> **Directions**
Whenever a line below includes the word "around", copy that line.

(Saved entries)
· · · ·
DFT results

Within r²SCAN+rVV10, α-GaGeTe is found to have a density of states effective mass for electrons of 0.86 m_0, a Nc at 300 K of 2e+19 cm^-3, an energy difference between the first and second conduction bands of 0.59 eV, an effective hole mass of 0.23 m_0, a mh* (DOS) of 0.36 m_0 and a Nv at 300 K of 5.4e+18 cm^-3.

First-principles data

According to DFT (PBEsol), ZnS (zinc monosulfide) [P63mc] (under uniaxial strain of -1.2% in the [11-20] direction) has an average volume per atom of 19.1 A^3/atom. When unstrained ZnS (8-layer polytype, P63mc) is measured, the volume is 19.71 Å³/atom (diffraction). At the r2SCAN meta-GGA level, CrLi2Br4 [C2/m] (under biaxial strain of +1.6% in the (010) plane) shows an average volume per atom of 24.1 A^3/atom. According to r2SCAN meta-GGA, InGaSe2 [P42/m] has an average volume per atom of 37.3 A^3/atom. According to MACE-MPA-0 (machine-learned potential), MoNi7 [Fm-3m] has an average volume per atom of 11.4 A^3/atom. According to PET-OMat-S (machine-learned potential), Al2PdIr2FeTi2 [P-4m2] has an average volume per atom of 14.1 A^3/atom. At the r2SCAN meta-GGA level, V4Ti3Nb2 [P-3m1] shows an average volume per atom of 15.6 A^3/atom. According to r2SCAN meta-GGA, LuSnO [P4/nmm] has an average volume per atom of 19.2 A^3/atom. According to SCAN+rVV10, FeCs3O4 [I4/mmm] has an average volume per atom of 22.1 A^3/atom.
Computed values

AgCaP (P63/mmc, no. 194) | rMS-RPBEl | energy of formation: -0.73 eV/atom
Ga5PBi3Sb (R3m, no. 160) | N12 | energy of formation: 0.01 eV/atom
HgCdS2 (P-4m2, no. 115), superlattice period 1 + 1 | PET-MAD-S 1.6 (machine-learned potential) | volume: 25.8 Å³/atom
B19 AuCd (Pmma, no. 51), lattice parameters set to ZrAu values | DFT-PBEsol | density of states within about 0.2 eV of the Fermi level: 0.308 states/eV per atom | mean Fermi velocity: 11.54 10⁵ m/s | Drude plasma energy (mean over directions): 8.732 eV | resistivity times mean free path, ρλ (mean over directions): 8.911 10⁻¹⁶ Ω m²
CaAu2P (Cm) | PET-OMat-S (machine-learned potential) | shear modulus (Hill average): 16.88 GPa | Young's modulus (Hill average): 47.01 GPa | Poisson's ratio (Hill average): 0.393 | longitudinal speed of sound in a polycrystal: 3.318 km/s | transverse speed of sound in a polycrystal: 1.394 km/s | elastic Debye temperature: 166.9 K
AlCu2 (Fm-3m, no. 225) | DFT-PBEsol | volume: 14.7 Å³/atom
beta-Nb2N (P-31m) | DFT (LDA) | energy of formation: -1.36 eV/atom; vs observed: formation enthalpy = -255.6 kJ/mol (298.15 K, combustion bomb calorimetry)
ReO3-type ScF3 | r2SCAN+D3(BJ)-ATM | mean electronic relative permittivity: 2.123 | long-wavelength refractive index (mean over directions): 1.457 | birefringence (extraordinary less ordinary index): 0.000; vs observed: refractive index = 1.4 (single crystal, refractometry at 589 nm)
InAl4As2Sb3 (Cm), +2% uniaxial strain along [010], other dimensions held | hybrid DFT (HSE06) | calculated band gap: 1.49 eV
Zn4Cu2Rh (I4/mmm, no. 139) | OFR2 | density of states within about 0.2 eV of the Fermi level: 0.315 states/eV per atom
PdSr2 (Fm-3m, no. 225) | DFT (r2SCAN) (remark: doubtful: differences from other cells or methods may come from unequal k-meshes, smearings or other settings) | mean linear thermal expansion coefficient at 300 K: 18.67 10⁻⁶/K | mean Grüneisen parameter at 300 K: 1.397
half-Heusler NbCoSb (F-43m, no. 216), lattice parameters set to CoZnSb values | HISS (remark: doubtful: the cells may be in different spin or electronic states, so their differences needn't come from the stated change) | net moment: 0.33 μB/atom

First-principles data

hybrid DFT (HSE06) predicts that the aluminum–yttrium complex (Al_Zr–Y_Zr) in monoclinic ordered Hf₀.₅Zr₀.₅O₂ [Pc] (chemically ordered alloy) has a binding energy (positive if they attract) (Fermi level at mid-gap) of -0.04 eV, a binding energy (positive if they attract) (Fermi level at the conduction band's bottom) of -0.04 eV and a binding energy (positive if they attract) (between neutral defects) of 1.28 eV.
hybrid DFT (HSE06) predicts that the indium–lutetium complex (In_Hf–Lu_Hf) in monoclinic hafnium oxide (remark: the host may rearrange around In_Hf–Lu_Hf(0)) has a binding energy (positive if they attract) (between neutral defects) of 1.31 eV.
DFT (r2SCAN) predicts that the indium–vacancy complex (In_Ga–V_Ga) in β-gallium oxide (remark: In_Ga–v_Ga can rearrange into a lower defect; v_Ga can rearrange into a lower defect) has a binding energy (positive if they attract) (In_Ga(0) + v_Ga(0) → In_Ga–v_Ga(0)) of 0.22 eV and a binding energy (positive if they attract) (In_Ga(0) + v_Ga(-1) → In_Ga–v_Ga(-1)) of 0.21 eV.
DFT (r2SCAN) gives the carbon–zirconium complex (C_O–Zr_Si) in α-quartz silica [P3₂21] (remark: C_O–Zr_Si(+2) may not be converged) a binding energy (positive if they attract) (C_O(+2) + Zr_Si(0) → C_O–Zr_Si(+2)) of 1.26 eV.
hybrid DFT (HSE06) predicts that the calcium–zinc complex (Ca_Al–Zn_Al) in corundum (alumina) (remark: the host may rearrange around Ca_Al–Zn_Al(+2)) has a binding energy (positive if they attract) (Fermi level at the valence band's top) of 0.47 eV.
PBE0 predicts that the carbon–chlorine complex (C_O–Cl_O) in m-zirconia (remark: a level of C_O–Cl_O may be missing) has a binding energy (positive if they attract) (C_O(+3) + Cl_O(+1) → C_O–Cl_O(+4)) of -0.11 eV, a binding energy (positive if they attract) (C_O(+2) + Cl_O(+1) → C_O–Cl_O(+3)) of 0.34 eV, a binding energy (positive if they attract) (C_O(-2) + Cl_O(+1) → C_O–Cl_O(-1)) of 0.66 eV and a binding energy (positive if they attract) (C_O(-2) + Cl_O(0) → C_O–Cl_O(-2)) of 0.36 eV.
hybrid DFT (HSE06) gives the aluminum–phosphorus complex (Al_Ge–P_Ge) in germanium-I a binding energy (positive if they attract) (Al_Ge(-1) + P_Ge(+1) → Al_Ge–P_Ge(0)) of 0.67 eV.
hybrid DFT (HSE06) predicts that the aluminum–arsenic complex (Al_Si–As_Si) in 4H-silicon carbide has a binding energy (positive if they attract) (Al_Si(-1) + As_Si(+1) → Al_Si–As_Si(0)) of 0.45 eV.
hybrid DFT (HSE06) gives Sb on Si's site next to interstitial Cl in diamond cubic Si [Fd-3m] a binding energy (positive if they attract) (Fermi level at the conduction band's bottom) of 0.49 eV and a binding energy (positive if they attract) (between neutral defects) of 0.49 eV.
hybrid DFT (HSE06) predicts that the fluorine–hafnium complex (F_O–Hf_In) in monoclinic IGZO [P2/m] (chemically ordered alloy) has a binding energy (positive if they attract) (F_O(+1) + Hf_In(+1) → F_O–Hf_In(+2)) of -0.13 eV.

Computed values

Crystal  Space group  System  Theory  Defect formation enthalpy ΔHf [eV]
Nb2ScO6  P21/c  V_O^0, O-rich chemical potentials  r2SCAN  5.60
Al4SrNa2Si4O16  Iba2  V_O^0, O-rich chemical potentials  r2SCAN  5.97
Ca7SiN6  Pbcn  V_N^0, N-rich chemical potentials  r2SCAN  3.87
Pb2ZrTiO6  P4mm  neutral O vacancy, O-rich  r2SCAN+U  5.52
Mn3TeO6 (manganese orthotellurate)  R-3  V_O^0, O-rich chemical potentials  r2SCAN+U  3.21
MgCoP2O7 (magnesium cobalt pyrophosphate)  C2  V_O^0, O-rich chemical potentials  r2SCAN+U  4.11
W2HoLiO8  P2/c  V_W^0, W-rich chemical potentials  r2SCAN  13.17
Zr3N2  R-3m  V_N^0, N-rich chemical potentials  r2SCAN  3.85
GaCd2CuTe4  I-4  V_Cu^0, Cu-rich chemical potentials  r2SCAN+rVV10  0.33
A15 Mo3Ge  Pm-3n  neutral Mo vacancy, Mo-rich  r2SCAN  1.92
ordered Hg0.5Cd0.5Te  I-42d  V_Hg^0, Hg-rich chemical potentials  r2SCAN+rVV10  1.49
AlHg2AgS4  Pmn21  V_S^0, S-rich chemical potentials  HSE06  2.00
DFT results

r²SCAN+rVV10 gives ordered MoSe0.5S1.5 in P2_1/m, No. 11 a V/N of 18.8 Å3/atom. r2SCAN predicts that Sc2GeAs in Cmcm, No. 63 has a ρ_calc of 4.95 g cm⁻³, a ΔE vs. competing phases of 12 meV per atom, an atomization energy per atom of 4.93 eV per atom and a density of states at the Fermi energy of 0.32 per eV per atom. r2SCAN gives Ni2Sc3 in I4/mmm, No. 139 an electron-phonon resistivity at 300 K of 24.7 μΩ cm. HSE06 predicts that V2Zn4O9 in P2_1, No. 4 has a calculated band gap Eg of 3.99 eV. r2SCAN gives VTi2Ge2 in P4/mbm, No. 127 an E_form of -0.61 eV per atom. an independent-particle absorption spectrum (r²SCAN, shifted to HSE06's gap) predicts that ν-DyBO3 (gap: HSE06, wavelength: 589, thickness: 500) (remark: 4f levels left out) has a calculated absorption onset relative to the band gap of 0.22 eV, a refractive index at 589 nm of 1.82 and a birefringence (λ = 589 nm) of 0.101. r2SCAN gives ReMgSr2O6 in C2/m, No. 12 an E_form of -2.73 eV per atom. r2SCAN predicts that Mg2CdZn2Te5 in C2 has an electronic part of the relative permittivity at the r²SCAN level of 6.44.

Calculated properties

When Sr2TiRuO6 (space group I4/m) (+0.8% equibiaxial strain in (001)) is calculated with PBEsol, the calculated band-gap energy is 0.00 eV.
We ran rVV10+U on Pb2HfTiO6 (space group Pmm2) and found that its calculated band-gap energy is 2.39 eV.
We ran B3LYP on HfTiZr2O8 (space group I-42m) (+1.5% equibiaxial strain in (001)) and found that its calculated band-gap energy is 5.29 eV.
When SnGe2Si2 (space group Cm) (-2% equibiaxial strain in (100)) is calculated with TPSS, the calculated band-gap energy is 0.16 eV.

* Ag4AlGaY6 (I4/mmm): hybrid DFT (HSE06) (remark: doubtful: it includes the strain energy of another functional's geometry) energy of mixing from Y3Ag2Al and Y3Ag2Ga in the P4/mmm structure 2.480 meV/atom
· · · ·
> **Solution**
hybrid DFT (HSE06) predicts that the indium–lutetium complex (In_Hf–Lu_Hf) in monoclinic hafnium oxide (remark: the host may rearrange around In_Hf–Lu_Hf(0)) has a binding energy (positive if they attract) (between neutral defects) of 1.31 eV.
hybrid DFT (HSE06) predicts that the calcium–zinc complex (Ca_Al–Zn_Al) in corundum (alumina) (remark: the host may rearrange around Ca_Al–Zn_Al(+2)) has a binding energy (positive if they attract) (Fermi level at the valence band's top) of 0.47 eV.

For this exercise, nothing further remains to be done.